PAGE EXTRACT:
★ ★ ★

The charge adds to pressure on Colombo to submit to an international inquiry into allegations that thousands of civilians were killed at the end of its 25-year war with the Liberation Tigers of Tamil Eelam (LTTE).


Sri Lankan authorities have rejected the video as falsified and responded angrily to U.N. criticisms, accusing the body of bias and of meddling in Colombo's domestic processes.

It has acknowledged some non-combatants were killed, but says the numbers have been inflated by LTTE supporters.

A video provided by Britain's Channel 4 television shows naked people with their hands tied behind their backs being executed against a backdrop of corpses of other men and women.

Since late last year, the United Nations has studied the video that allegedly showed acts committed during the civil war that ended in 2009.

"I conclude on the basis of the extensive technical evidence we obtained from independent experts that what is depicted in the video indeed happened," Christof Heyns, the U.N.'s special rapporteur on extrajudicial, summary or arbitrary executions, told the Human Rights Council in Geneva. "I believe that a prima facie case of serious international crimes has been made," Heyns said. The evidence should be investigated by an international panel, he said.

He did not say what he meant by serious international crimes, which can be war crimes or crimes against humanity.

The video is a five-minute version of a minute of footage previously studied by the United Nations. Heyns said the longer version resolved "unexplained elements" in the first video.

★ ★ ★

ASSIGNED TASK 1:
List the three kinds of executions named in Christof Heyns's U.N. title in the report on the Sri Lanka video.
ASSIGNED TASK 2:
According to the report on the Sri Lanka video, which television channel provided the footage that shows people with their hands tied behind their backs?

★ ★ ★

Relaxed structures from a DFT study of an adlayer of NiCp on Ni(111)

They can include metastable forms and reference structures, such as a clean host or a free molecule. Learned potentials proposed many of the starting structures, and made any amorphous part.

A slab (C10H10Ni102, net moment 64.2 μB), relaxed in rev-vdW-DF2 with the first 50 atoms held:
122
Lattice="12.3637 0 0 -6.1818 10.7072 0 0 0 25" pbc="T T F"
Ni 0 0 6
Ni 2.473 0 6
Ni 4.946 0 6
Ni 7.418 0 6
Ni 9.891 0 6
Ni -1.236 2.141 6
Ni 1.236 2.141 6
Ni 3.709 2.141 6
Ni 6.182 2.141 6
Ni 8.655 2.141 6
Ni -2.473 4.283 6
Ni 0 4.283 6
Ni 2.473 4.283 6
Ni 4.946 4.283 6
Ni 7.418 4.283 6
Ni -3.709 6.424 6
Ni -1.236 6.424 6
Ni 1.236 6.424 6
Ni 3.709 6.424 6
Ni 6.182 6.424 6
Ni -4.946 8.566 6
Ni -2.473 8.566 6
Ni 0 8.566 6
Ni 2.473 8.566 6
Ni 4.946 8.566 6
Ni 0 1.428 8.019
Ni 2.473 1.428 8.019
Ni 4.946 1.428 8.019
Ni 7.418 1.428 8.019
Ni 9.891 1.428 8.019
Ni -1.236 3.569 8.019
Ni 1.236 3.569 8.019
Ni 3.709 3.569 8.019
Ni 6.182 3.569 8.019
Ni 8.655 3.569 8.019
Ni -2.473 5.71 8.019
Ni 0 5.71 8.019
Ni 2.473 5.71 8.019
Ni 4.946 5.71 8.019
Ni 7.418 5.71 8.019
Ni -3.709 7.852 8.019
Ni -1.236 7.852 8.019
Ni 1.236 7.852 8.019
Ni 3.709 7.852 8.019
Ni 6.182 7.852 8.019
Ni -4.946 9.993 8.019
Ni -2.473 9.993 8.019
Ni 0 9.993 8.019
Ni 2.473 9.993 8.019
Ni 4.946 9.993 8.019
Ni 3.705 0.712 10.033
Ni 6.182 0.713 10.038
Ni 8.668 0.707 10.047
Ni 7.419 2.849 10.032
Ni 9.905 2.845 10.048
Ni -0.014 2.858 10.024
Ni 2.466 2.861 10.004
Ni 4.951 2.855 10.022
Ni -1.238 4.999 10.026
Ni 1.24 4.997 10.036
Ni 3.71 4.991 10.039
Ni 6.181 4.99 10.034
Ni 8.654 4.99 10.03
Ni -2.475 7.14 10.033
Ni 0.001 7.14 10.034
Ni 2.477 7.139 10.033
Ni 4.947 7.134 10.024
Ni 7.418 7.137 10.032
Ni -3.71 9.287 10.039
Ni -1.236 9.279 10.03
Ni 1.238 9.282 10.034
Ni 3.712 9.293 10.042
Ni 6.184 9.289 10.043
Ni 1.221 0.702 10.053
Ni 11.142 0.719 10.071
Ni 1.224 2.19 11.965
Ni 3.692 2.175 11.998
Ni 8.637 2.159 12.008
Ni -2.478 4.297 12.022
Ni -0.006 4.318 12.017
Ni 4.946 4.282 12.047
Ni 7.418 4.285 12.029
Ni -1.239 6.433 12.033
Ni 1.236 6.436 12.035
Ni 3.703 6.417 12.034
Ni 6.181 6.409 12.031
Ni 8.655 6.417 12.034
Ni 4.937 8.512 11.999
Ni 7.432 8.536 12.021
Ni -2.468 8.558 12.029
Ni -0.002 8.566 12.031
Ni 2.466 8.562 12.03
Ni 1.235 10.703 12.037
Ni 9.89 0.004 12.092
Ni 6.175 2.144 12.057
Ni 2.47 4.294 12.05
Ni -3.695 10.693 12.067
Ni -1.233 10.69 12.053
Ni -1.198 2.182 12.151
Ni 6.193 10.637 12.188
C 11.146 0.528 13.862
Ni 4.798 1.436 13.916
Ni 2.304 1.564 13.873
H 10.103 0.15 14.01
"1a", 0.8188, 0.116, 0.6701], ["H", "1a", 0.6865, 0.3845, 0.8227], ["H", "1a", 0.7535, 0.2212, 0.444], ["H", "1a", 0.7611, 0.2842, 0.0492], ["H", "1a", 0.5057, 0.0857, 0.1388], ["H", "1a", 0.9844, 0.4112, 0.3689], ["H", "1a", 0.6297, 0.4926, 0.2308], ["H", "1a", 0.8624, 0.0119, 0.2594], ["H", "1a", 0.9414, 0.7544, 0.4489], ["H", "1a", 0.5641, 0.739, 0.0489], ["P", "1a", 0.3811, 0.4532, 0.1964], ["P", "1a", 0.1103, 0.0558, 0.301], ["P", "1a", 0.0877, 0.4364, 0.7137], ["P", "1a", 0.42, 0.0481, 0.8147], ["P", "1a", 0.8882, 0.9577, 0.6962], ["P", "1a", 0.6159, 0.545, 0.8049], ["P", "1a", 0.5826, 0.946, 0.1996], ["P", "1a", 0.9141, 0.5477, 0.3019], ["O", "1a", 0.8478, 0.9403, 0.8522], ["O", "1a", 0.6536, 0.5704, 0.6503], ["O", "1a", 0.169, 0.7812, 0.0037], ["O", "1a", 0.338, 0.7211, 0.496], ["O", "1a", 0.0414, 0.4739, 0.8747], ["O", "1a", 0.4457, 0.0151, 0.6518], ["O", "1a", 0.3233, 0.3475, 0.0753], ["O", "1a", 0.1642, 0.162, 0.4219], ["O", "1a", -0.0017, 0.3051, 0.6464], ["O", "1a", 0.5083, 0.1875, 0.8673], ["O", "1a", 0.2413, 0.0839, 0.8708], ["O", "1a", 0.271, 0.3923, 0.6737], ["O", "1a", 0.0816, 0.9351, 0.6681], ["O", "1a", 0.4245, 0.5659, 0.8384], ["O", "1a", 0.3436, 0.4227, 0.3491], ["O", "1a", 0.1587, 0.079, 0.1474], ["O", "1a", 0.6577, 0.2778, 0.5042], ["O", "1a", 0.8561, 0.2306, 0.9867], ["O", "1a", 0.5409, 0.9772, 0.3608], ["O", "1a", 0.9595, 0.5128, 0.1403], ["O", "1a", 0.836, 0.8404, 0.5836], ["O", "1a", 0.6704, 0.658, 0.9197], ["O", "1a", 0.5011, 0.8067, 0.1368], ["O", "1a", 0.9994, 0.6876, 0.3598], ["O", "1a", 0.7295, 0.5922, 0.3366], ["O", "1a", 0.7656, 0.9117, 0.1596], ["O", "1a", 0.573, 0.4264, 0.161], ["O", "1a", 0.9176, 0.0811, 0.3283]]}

★ ★ ★

ANSWER SECTION 1:
Extrajudicial, summary and arbitrary executions.

ANSWER SECTION 2:
Britain's Channel 4.